Especially because these languages are only one package/install away and not two. I don‘t really get for which audience is targeted here. Usage in JS projects maybe, but then why not write it as npm tasks. ..
I‘m playing around with dotnet-scripts [1] at the moment (C# shop mainly) and this has the same issue imho. The reason why I looked into it was because we have developers not accustomed to bash etc. I still find it silly and would rather use ruby so…
[1] https://github.com/dotnet-script/dotnet-script
Here's an example: https://gitlab.com/vincenttunru/penny/-/blob/main/scripts/bu...

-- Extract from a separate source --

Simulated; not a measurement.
{"formula": "C6H5IO", "space_group": "P2_1/c", "property": "refractive index and optical absorption", "method": {"name": "r²SCAN+rVV10 by independent particles, moved to HSE06's gap, without excitons, local fields, phonons or spin–orbit coupling", "program": "dft", "known_error": "In our tests on 54 crystals with direct gaps over 1.2 eV, it missed the refractive index measured below the gap by 3% on average, while Abbe numbers were about a quarter too high, and absorption near the edge was often only half the measured."}, "notes": ["Local fields would lower the index and the absorption most for light polarised perpendicular to its chains. If p, d or f levels of I form a band edge, spin–orbit coupling mixes them, which can brighten a weak or forbidden transition, though not one that parity forbids, and can shrink the spread between polarisations.", "The onsets share the error of HSE06's gap. In our tests on 150 semiconductors to which it gave 1 to 4 eV, HSE06 missed the measured gap by 0.3 eV on average, and was up to about 1 eV too narrow in ionic ones.", "The remaining notes are on the crystal's structure and ground state.", "The gap in r²SCAN+rVV10 is typically 20 to 30% too narrow, by our tests."], "structure": {"cell": {"a": 14.204, "b": 5.72, "c": 7.291, "beta": 100.33}, "sites": [["C", "4e", 0.1153, 0.1031, 0.365], ["C", "4e", 0.1172, 0.6143, 0.9515], ["C", "4e", 0.2005, 0.2163, 0.3517], ["C", "4e", 0.2042, 0.7208, 0.023], ["C", "4e", 0.2881, 0.1131, 0.4241], ["C", "4e", 0.2885, 0.6055, 1.0073], ["H", "4e", 0.0474, 0.1846, 0.3082], ["H", "4e", 0.0511, 0.7023, 0.9643], ["H", "4e", 0.2001, 0.1146, 0.7845], ["H", "4e", 0.2058, 0.6101, 0.5902], ["H", "4e", 0.3535, 0.2059, 0.4131], ["O", "4e", 0.4093, 0.5676, 0.3566], ["I", "4e", 0.4202, 0.7298, 0.6075]], "relaxed_in": "r²SCAN+rVV10", "starting_structure": "a measured one from the Crystallography Open Database"}, "values": {"refractive_index_at_long_wavelengths": 1.97, "electronic_permittivity": 3.9, "refractive_index_at_589_nm": 2.05, "refractive_index_at_589_nm_by_polarisation": {"along b": 1.99, "at 29° from a": 2.05, "at 39° from c": 2.1}, "birefringence_at_long_wavelengths": 0.085, "birefringence_at_589_nm": 0.105, "abbe_number": 17, "onset_of_direct_absorption_at_1_per_μm_eV": 3.87, "onset_above_band_gap_eV": 0.65, "onset_of_direct_absorption_at_10_per_μm_eV": 4.15, "direct_absorption_at_589_nm_per_μm": 0, "efficiency_of_an_ideal_solar_cell_0.5_μm_thick_by_direct_absorption_percent": 0.2}, "ground_state": {"method": "r²SCAN+rVV10", "program": "dft", "energy_above_hull_meV_per_atom": 383, "magnetic_order": "none"}, "notes_on_the_results": {"notes": ["Every transition is moved up by 0.91 eV, which makes the least direct gap 3.56 eV, as in HSE06. The band gap in HSE06 is 3.23 eV, and without phonons nothing is absorbed between the two.", "The transition across r²SCAN+rVV10's least direct gap, at Γ, is forbidden or nearly so: its Kane energy 2|p|²/m is under 0.01 eV. The first transition at that point whose mean Kane energy is 1 eV or more lies 0.92 eV higher.", "Direct absorption that is under 1 per μm, but can still matter in a thick piece, begins at the least direct gap of 3.56 eV.", "Some polarisation reaches 1 per μm at 3.85 eV, and at 4.19 eV all of them do, a spread of 0.35 eV. The first polarisation lies along b and the last nearly perpendicular to the bc plane, 90° apart.", "Up to 11 eV, the mean ε₂, smoothed by 0.1 eV, has peaks of 3.6 at 4.4 eV, 8.6 at 6.2 eV and 2.1 at 8.9 eV.", "The remaining notes are on the crystal's structure and ground state.", "Another structure of this formula, a measured one (COD 4508672) in space group P2_12_12_1, made of separate C₆H₅OI molecules, lies 172 meV per atom below the crystal."]}, "run_times": {"this_property": ["HSE06 single point with band energies (52 atoms, 18 k-points, bands at 7 k-points): 28 s on 32 vCPUs (AMD EPYC).", "r²SCAN+rVV10 single point with independent-particle optics (52 atoms, 32 k-points, 16-point k-mesh for the optics, 239 bands, k·p interpolation between the k-points): 44 s on 16 vCPUs (AMD EPYC).", "r²SCAN+rVV10 single point with independent-particle optics (52 atoms, 32 k-points, 1 k-point for the optics, 76 empty bands): 25 s on 16 vCPUs (AMD EPYC).", "Together these used 33 vCPU-minutes."]}}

That used to be a shell script. But this I can way more easily read (even after not touching it for a long time), I get autocompletion, and I can use the APIs I'm already familiar with. It's a pretty neat QoL improvement for me specifically.
source 'https://rubygems.org'
Friends, I'm not saying that tools like zx are not good. I do like to write some scripts using js/ts. I believe pythoners prefer https://xon.sh/ . Perl is also attractive and interesting. Fish is friendly.
However, I still believe that posix-shell has its own advantages. The balance among size, code length, and expressiveness. I think the only possible competitors are tcl and perl, maybe lua.
If I want to write better shell scripts I usually run shellcheck and adjust accordingly or if I need facilities not provided by the shell i switch to a full fledged programming language. Ans oh yes, `sh` is present almost on every BSD and Linux box for free so I consider it an important thing to at least be comfortable with.